Yeah, I'm aware I'm pushing the limits here, this exact configuration does not crash on 18.06.9 (2 months uptime until a reboot because the power went out temporally).
The block list I'm using isn't large, it's <150 Kb, but maybe for the amount of RAM I'm working with is.
Ok, now that is an interesting info about dnsmasq, Hopefully we'll see this patch implemented soon in a next version of dnsmasq (and that version available for 19.07).
It depends on whether the maintainer of dnsmasq agrees with us about it being a problem, or not.
I wouldn't expect it to be fixed in 19.07, 21.02 at best.
You cold try to disable the block list, to see if the router crashes without it enabled.
Thank you for your careful analysis! I know I'm definitely pushing my luck with this router's limitations, no question about it.
I could say that my problem is RAM and not Flash, I've managed to create an image that fits the 4 MB, one of the ways I achieved this is by installing stubby to RAM, which in turn reduces the amount of free RAM. So, if I can reduce the Flash footprint further, I guess it's possible to get stubby in there.
So, to give a bit of context, one of the things this router does is connecting to a wireless network that has a captive portal and log in into that portal and then act as a repeater. So, for the login I use curl,and I need the AP and STA capabilities for acting as a repeater.
To replace curl with uclient-fetch I would need it to be able to do something similar to these commands I use in some of my scripts::
I use iwinfo in one of my scripts to check if it's connected to the AP, but maybe there's another way:
iwinfo wlan0 assoclist
odhcpd is for IPv6 right?
I need opkg to install stubby to RAM, but... if it's already in the firmware image I don't need opkg!
So, it seems like a very good idea to replace opkg (and related packages) with stubby in the image builder, and that way I can achieve a smaller RAM footprint indirectly.
In that case, it's acting both as STA and AP, so you need to keep wpad-mini.
This may be too complex for uclient-fetch, but I wonder if it could be done, manually encoding all the POST data as a simple string…?
Yes, but there's also dnsmasq-dhcpv6 and dnsmasq-full. If you don't need IPv6 at all, you can just remove odhcpd. Otherwise, you could try and replace dnsmasq with dnsmasq-dhcpv6 and remove both dnsmasq and odhcpd.
A bit of an update here. My plan to remove opkg and iwinfo to put stubby in the firmware didn't work simply because getdns requires libopenssl, which is about 440 Kb and libgetdns is almost 290 Kb.
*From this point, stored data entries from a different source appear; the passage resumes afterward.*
First-principles data

HSE06 run on B6MoV2 in P6/mmm, No. 191, W_V, 1 in 6 finished: mean density of states in a window of roughly ±0.4 eV centred on EF = 0.312 states/eV per atom
WC run on D019 MoCo3 in P63/mmc, (0001) surface, 6.0 Å film finished: mean density of states in a window of roughly ±0.2 eV centred on EF = 1.040 states/eV per atom, spin polarization ratio near the Fermi energy = -46.01 %, maximum atom-resolved spin moment = 0.779 μB
HSE06 run on Ba2CuO7Si2 in P-421m, No. 113, S_O (site 1 of 3), 1 in 28 finished: ΔE_sub = 4.36 eV
GGA-PBEsol run on CoSnU in P-62m, No. 189 finished: net magnetization = 0.63 μB/atom [lab value: saturation moment per atom 0.4033 μB]
PET-OMAD-S (machine-learned potential) run on LaY2ScIn4 in R-3m, neutral Sc vacancy, 32-atom cell, from the pure elements finished: formation energy = 1.47 eV
HSE06+D3(BJ) run on NbOBr3 in P-421m, neutral Br vacancy (1-fold site), 40-atom cell finished: theoretical largest spacing between adjacent energy levels near the Fermi level = 1.595 eV, theoretical energy of the lowest unoccupied state relative to the highest occupied state = 1.225 eV, net spin magnetisation per cell = 1 μB, maximum atom-resolved spin moment = 0.282 μB
DD-r2SCANH run on Rb2Se4SrZn2 in C2/m, No. 12 finished: theoretical energy gap = 3.27 eV
r2SCAN+D3(BJ)+SOC run on S2Ti in I41/amd, No. 141, Mo_Ti, 1 in 8 (remark: doubtful) finished: ΔE_sub = 2.83 eV
GGA-PBEsol run on BaCu4Se3 in Cmcm, No. 63, Cl_Se (6-fold site), 1 in 12 finished: mean density of states in a window of roughly ±0.4 eV centred on EF = 0.159 states/eV per atom
rVV10 run on ordered W0.5Mo0.5S0.5Se1.5 in P21/m, No. 11 finished: formation energy = -0.63 eV/atom
r2SCAN+SOC run on BiO8Sc2W in Cmmm, No. 65, V_Sc[0], 24-atom cell, from the pure elements finished: formation energy = 13.16 eV
r²SCAN run on CoNi2Si5V(100) in Imm2, No. 44, 7.6 Å film finished: work function Φ = 4.75 eV
GGA-PBEsol run on Ca2CdPt2(010) in Immm, No. 71, 11.6 Å film finished: mean density of states in a window of roughly ±0.2 eV centred on EF = 0.371 states/eV per atom
rVV10 run on InSSbTe2 in P1, No. 1, V_Te[0] (site 2 of 4), 30-atom cell finished: theoretical largest spacing between adjacent energy levels near the Fermi level = 0.264 eV, theoretical energy of the lowest unoccupied state relative to the highest occupied state = 0.264 eV
HSE06 run on YNb2Ru3 in P4/mmm, (110) surface, 6.7 Å film finished: theoretical energy gap = 0.00 eV
GW (G₀W₀@r2SCAN) run on B7Mg in Imma, No. 74 finished: theoretical largest spacing between adjacent energy levels near the Fermi level = 2.101 eV, theoretical energy of the lowest unoccupied state relative to the highest occupied state = 2.101 eV [lab value: band gap 1.9 eV (single crystal, UV-vis spectroscopy)]
r²SCAN run on Sc2Y3(001) in C2/c, No. 15, 8.3 Å film finished: work function Φ = 3.16 eV
r2SCAN+D3(BJ) run on HfZr2S3Se3 in R3 finished: theoretical minimum direct band gap = 1.605 eV
MACE-MPA-0 (machine-learned potential) run on GaO3Sc in C2/c, No. 15 finished: bulk modulus K = 150 GPa
r²SCAN run on RuZr5 in P4/mmm, No. 123, V_Ru[0], 24-atom cell finished: mean outward relaxation of the nearest neighbours around the defect = -0.025 Å, largest displacement magnitude among host-lattice atoms = 0.048 Å
WC run on FeMnNi6 in P4/mmm, No. 123, Co_Ni (site 5 of 5), 4.17% Co finished: mean density of states in a window of roughly ±0.4 eV centred on EF = 0.894 states/eV per atom, spin polarization ratio near the Fermi energy = -14.72 %, net spin magnetisation per cell = 38.82 μB, maximum atom-resolved spin moment = 3.045 μB
r²SCAN run on ZrMn2Pd9 in P4/mmm, neutral Mn-on-Pd antisite (site 2 of 4), 24-atom cell finished: mean density of states in a window of roughly ±0.4 eV centred on EF = 0.480 states/eV per atom, spin polarization ratio near the Fermi energy = 6.58 %, net spin magnetisation per cell = 22.76 μB, maximum atom-resolved spin moment = 4.143 μB
sX-LDA run on ordered Hf0.6Zr0.4S0.8Se1.2 in Cm, No. 8, ultrathin sheet, 1 layer (remark: doubtful) finished: VBM depth below vacuum = 6.42 eV
LDA run on Ru6CoCuAl8 in P4/mmm, neutral Ru vacancy (site 1 of 4), 32-atom cell finished: mean density of states in a window of roughly ±0.4 eV centred on EF = 0.596 states/eV per atom
N12 run on Sc2Se3(001) in Fddd, No. 70, 17.1 Å film finished: electron affinity χ = 4.15 eV
r²SCAN run on MgNZr6 in P-1, No. 2, Ti_Zr (14-fold site), 1 in 18 finished: mean density of states in a window of roughly ±0.4 eV centred on EF = 0.883 states/eV per atom
LDA run on AuInSr(010) in Pnma, No. 62, 4.7 Å film (remark: doubtful: it includes the strain energy of another functional's geometry) finished: surface energy σ = 1.01 J/m^2
r2SCAN+rVV10 run on TaPd9Ga2 in P4/mmm, Al substituting for Ga, 1 in 8 finished: mean density of states in a window of roughly ±0.4 eV centred on EF = 0.425 states/eV per atom
WC run on In3Ti5 in Cmmm, No. 65 finished: mean density of states in a window of roughly ±0.4 eV centred on EF = 1.248 states/eV per atom
r²SCAN run on CoMgO3(0001) in R-3, No. 148, 4.5 Å film finished: surface energy σ = 1.22 J/m^2
LDA run on Y4O in Pm-3m finished: mean density of states in a window of roughly ±0.4 eV centred on EF = 1.180 states/eV per atom
rSCAN run on La2Ti2SiO9 in C2/m, Bi substituting for Ti (site 1 of 2), 1 in 4 (remark: doubtful) finished: net spin magnetisation per cell = 0.500 μB, maximum atom-resolved spin moment = 0.097 μB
First-principles data

crystal	space group	theory	remark	result
ScSiTe3	P-31m	HSE06+D3(BJ)	-	C13 15.07 GPa; C33 44.45 GPa; C44 18.30 GPa; Poisson's ratio (Voigt–Reuss–Hill average) 0.216
GaAl4Sb5	I-4m2	r2SCAN	-	C13 40.23 GPa; C33 85.58 GPa; C44 41.50 GPa; Poisson's ratio (Voigt–Reuss–Hill average) 0.253; calculated Vickers hardness (empirical relation) 4.978 GPa; isotropic aggregate VP 4.737 km s⁻¹
CsNaHgS2	I-4m2	vdW-DF-C09	-	C13 16.86 GPa; C33 37.59 GPa; C44 15.17 GPa; Poisson's ratio (Voigt–Reuss–Hill average) 0.248; isotropic aggregate VP 3.114 km s⁻¹; aggregate shear-wave velocity VS 1.802 km s⁻¹
Ga2SiTe	I-42d	PBEsol	-	C13 41.52 GPa; C33 88.88 GPa; C44 39.49 GPa; Poisson's ratio (Voigt–Reuss–Hill average) 0.266; isotropic aggregate VP 4.561 km s⁻¹; aggregate shear-wave velocity VS 2.575 km s⁻¹
Li2AlInSe4	I-4	HISS	-	C13 34.10 GPa; C33 56.55 GPa; C44 27.66 GPa; Poisson's ratio (Voigt–Reuss–Hill average) 0.297; isotropic aggregate VP 3.983 km s⁻¹; aggregate shear-wave velocity VS 2.141 km s⁻¹
SrN2	I4/mmm	r2SCAN	-	C13 19.51 GPa; C33 299.9 GPa; C44 21.38 GPa; Poisson's ratio (Voigt–Reuss–Hill average) 0.288; isotropic aggregate VP 5.558 km s⁻¹; aggregate shear-wave velocity VS 3.035 km s⁻¹
Cu3VS3Se	R3m	PBEsol	-	C13 33.70 GPa; C33 76.72 GPa; C44 34.23 GPa; Poisson's ratio (Voigt–Reuss–Hill average) 0.258; isotropic aggregate VP 4.332 km s⁻¹; aggregate shear-wave velocity VS 2.476 km s⁻¹
LuCuNO	P4/mmm	PBEsol	-	C13 98.35 GPa; C33 478.3 GPa; C44 78.91 GPa; Poisson's ratio (Voigt–Reuss–Hill average) 0.278; isotropic aggregate VP 5.578 km s⁻¹; aggregate shear-wave velocity VS 3.095 km s⁻¹
Y2CuAl	P4/mmm	PBEsol	-	C13 57.61 GPa; C33 107.5 GPa; C44 50.02 GPa; Drude plasma energy ħω_p averaged over directions 3.588 eV; bare in-plane plasma frequency ωp,ab 3.279 eV; Drude ħω_p (c-axis component) 4.137 eV
TaZn2Sb	I-4m2	PBEsol	-	C13 74.60 GPa; C33 259.2 GPa; C44 66.53 GPa; Drude plasma energy ħω_p averaged over directions 2.667 eV; bare in-plane plasma frequency ωp,ab 2.883 eV; Drude ħω_p (c-axis component) 2.171 eV
TiZn2Al	P4/mmm	PBEsol	-	C13 74.04 GPa; C33 196.9 GPa; C44 90.90 GPa; Poisson's ratio (Voigt–Reuss–Hill average) 0.222; isotropic aggregate VP 6.140 km s⁻¹; aggregate shear-wave velocity VS 3.669 km s⁻¹
Cs3AuBr2	I4/mmm	rev-vdW-DF2	-	C13 1.87 GPa; C33 29.90 GPa; C44 2.66 GPa; Poisson's ratio (Voigt–Reuss–Hill average) 0.289; isotropic aggregate VP 2.083 km s⁻¹; aggregate shear-wave velocity VS 1.135 km s⁻¹
RaNaSF	P4/nmm	PBEsol	-	C13 29.63 GPa; C33 55.18 GPa; C44 24.05 GPa; Poisson's ratio (Voigt–Reuss–Hill average) 0.279; isotropic aggregate VP 3.590 km s⁻¹; aggregate shear-wave velocity VS 1.988 km s⁻¹
ScInN2	P4/nmm	r2SCAN	-	C13 134.2 GPa; C33 322.5 GPa; C44 145.5 GPa; Poisson's ratio (Voigt–Reuss–Hill average) 0.236; isotropic aggregate VP 7.544 km s⁻¹; aggregate shear-wave velocity VS 4.436 km s⁻¹
Ir3Cu	P4/mmm	HISS	-	C13 223.5 GPa; C33 377.1 GPa; C44 201.7 GPa; Poisson's ratio (Voigt–Reuss–Hill average) 0.259; isotropic aggregate VP 5.238 km s⁻¹; aggregate shear-wave velocity VS 2.988 km s⁻¹
ScCdGa	P-6m2	HSE06	-	C13 42.90 GPa; C33 117.4 GPa; C44 53.56 GPa; Poisson's ratio (Voigt–Reuss–Hill average) 0.240; isotropic aggregate VP 4.754 km s⁻¹; aggregate shear-wave velocity VS 2.781 km s⁻¹
TiAuAl	I4mm	PBEsol	-	C13 121.3 GPa; C33 188.2 GPa; C44 90.50 GPa; Drude plasma energy ħω_p averaged over directions 4.159 eV; bare in-plane plasma frequency ωp,ab 4.096 eV; Drude ħω_p (c-axis component) 4.281 eV
NaYIn2I6	R3	PBEsol	-	C13 11.09 GPa; C33 14.10 GPa; C44 5.26 GPa; Poisson's ratio (Voigt–Reuss–Hill average) 0.383; isotropic aggregate VP 2.053 km s⁻¹; aggregate shear-wave velocity VS 0.894 km s⁻¹
MgBeZn2O4	P3m1	PBEsol	-	C13 108.3 GPa; C33 278.4 GPa; C44 40.90 GPa; Poisson's ratio (Voigt–Reuss–Hill average) 0.432
CaLaIr	P3m1	HSE06	-	C13 16.68 GPa; C33 30.86 GPa; C44 6.74 GPa; Poisson's ratio (Voigt–Reuss–Hill average) 0.325; isotropic aggregate VP 2.622 km s⁻¹; aggregate shear-wave velocity VS 1.336 km s⁻¹
MnCo2Zn4	R-3m	PBEsol	-	C13 54.41 GPa; C33 261.1 GPa; C44 44.18 GPa; maximum atom-resolved spin moment 2.901 μ_B; Poisson's ratio (Voigt–Reuss–Hill average) 0.341; isotropic aggregate VP 4.932 km s⁻¹
TaTi2Ru	P4/mmm	PBEsol	-	C13 134.1 GPa; C33 246.2 GPa; C44 89.32 GPa; Drude plasma energy ħω_p averaged over directions 5.385 eV; bare in-plane plasma frequency ωp,ab 5.988 eV; Drude ħω_p (c-axis component) 3.909 eV
Sr2MnO2F2	I4/mmm	PBEsol	not the ground state	C13 62.61 GPa; C33 143.7 GPa; C44 47.12 GPa; Poisson's ratio (Voigt–Reuss–Hill average) 0.263; isotropic aggregate VP 5.885 km s⁻¹; aggregate shear-wave velocity VS 3.336 km s⁻¹
Cd5ZnSSe5	R3	PBEsol	-	C13 38.67 GPa; C33 88.55 GPa; C44 14.52 GPa; Poisson's ratio (Voigt–Reuss–Hill average) 0.360; isotropic aggregate VP 3.753 km s⁻¹; aggregate shear-wave velocity VS 1.755 km s⁻¹
BaMgTe2	R3m	PBEsol	-	C13 23.48 GPa; C33 84.45 GPa; C44 22.84 GPa; Poisson's ratio (Voigt–Reuss–Hill average) 0.285; isotropic aggregate VP 3.505 km s⁻¹; aggregate shear-wave velocity VS 1.923 km s⁻¹
Y2RuAl	P4/mmm	PBEsol	-	C13 67.42 GPa; C33 100.3 GPa; C44 49.26 GPa; Drude plasma energy ħω_p averaged over directions 4.535 eV; bare in-plane plasma frequency ωp,ab 4.370 eV; Drude ħω_p (c-axis component) 4.849 eV
InSnSb	P3m1	PBEsol	-	C13 34.11 GPa; C33 59.61 GPa; C44 32.93 GPa; Poisson's ratio (Voigt–Reuss–Hill average) 0.265; isotropic aggregate VP 3.263 km s⁻¹; aggregate shear-wave velocity VS 1.844 km s⁻¹
SrAuP	P-6m2	HSE06	-	C13 30.29 GPa; C33 100.6 GPa; C44 29.52 GPa; Poisson's ratio (Voigt–Reuss–Hill average) 0.267; isotropic aggregate VP 3.998 km s⁻¹; aggregate shear-wave velocity VS 2.255 km s⁻¹
W2IrCo	P4/mmm	PBEsol	-	C13 229.7 GPa; C33 531.1 GPa; C44 211.2 GPa; Drude plasma energy ħω_p averaged over directions 6.260 eV; bare in-plane plasma frequency ωp,ab 6.762 eV; Drude ħω_p (c-axis component) 5.110 eV
B4PAs2Sb	R3m	PBEsol	-	C13 41.70 GPa; C33 330.8 GPa; C44 107.3 GPa; Poisson's ratio (Voigt–Reuss–Hill average) 0.159; calculated Vickers hardness (empirical relation) 17.90 GPa; isotropic aggregate VP 7.574 km s⁻¹
Ca3Se2Te	P-3m1	r2SCAN	-	C13 30.08 GPa; C33 82.01 GPa; C44 38.23 GPa; Poisson's ratio (Voigt–Reuss–Hill average) 0.223; isotropic aggregate VP 4.768 km s⁻¹; aggregate shear-wave velocity VS 2.848 km s⁻¹
Ba2CaSbBr2Cl	P4/mmm	PBEsol	-	C13 7.61 GPa; C33 82.45 GPa; C44 9.57 GPa; Poisson's ratio (Voigt–Reuss–Hill average) 0.260; isotropic aggregate VP 3.520 km s⁻¹; aggregate shear-wave velocity VS 2.004 km s⁻¹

So my next attempt was to reduce the memory footprint by removing IPv6 (Global build settings / "Enable IPv6 support in packages" unchecked) and odhcp, and removing iwinfo, while keeping all the rest like I had before (curl, dnsmasq blocklists, stubby installed to RAM and opkg to install stubby).
The result strangely didn't change much in terms of memory footprint:
total used free shared buff/cache available
Mem: 28356 19816 2216 1280 6324 4772
Swap: 13308 2892 10416
Except for the total memory which was 28100 and now is 28356, gained 256 Kb there (yay?).
But also as a consequence I haven't had any crashes but I don't believe I've stopped having oom problems with dnsmasq because of just 256 kb, which might mean that the problem/thread @frollic alluded to might not be the issue here or that IPv6 causes dnsmasq to create more child processes?
So, the current status is that, by removing ipv6 on this 4/32 router stubby and dnsmasq are running on Openwrt 19.07.7 fine.
Edit: I CAN crash the router if I open 97 tabs in Chrome at the same time, works fine with 37 tabs, so, somewhere in between is the limit.
Edit 2: Made a new build this time using the new ATH79 instead of ar7xx (with no ipv6 again), All settings are the same, (except updated settings in network due to switch configuration change) and although the total memory is now less (27908) I cannot crash the router anymore, even opening more than 100 tabs.
It's been a few days and the router is behaving well. I cannot crash it.
The difference is only the target when doing the custom build, using (the new) ATH79 instead of ar7xx makes it stable, that's my conclusion.
And it doesn't seem to be a memory issue either, the ATH79 build if anything consumes more flash and more RAM, not less. It just seems to handle connections better?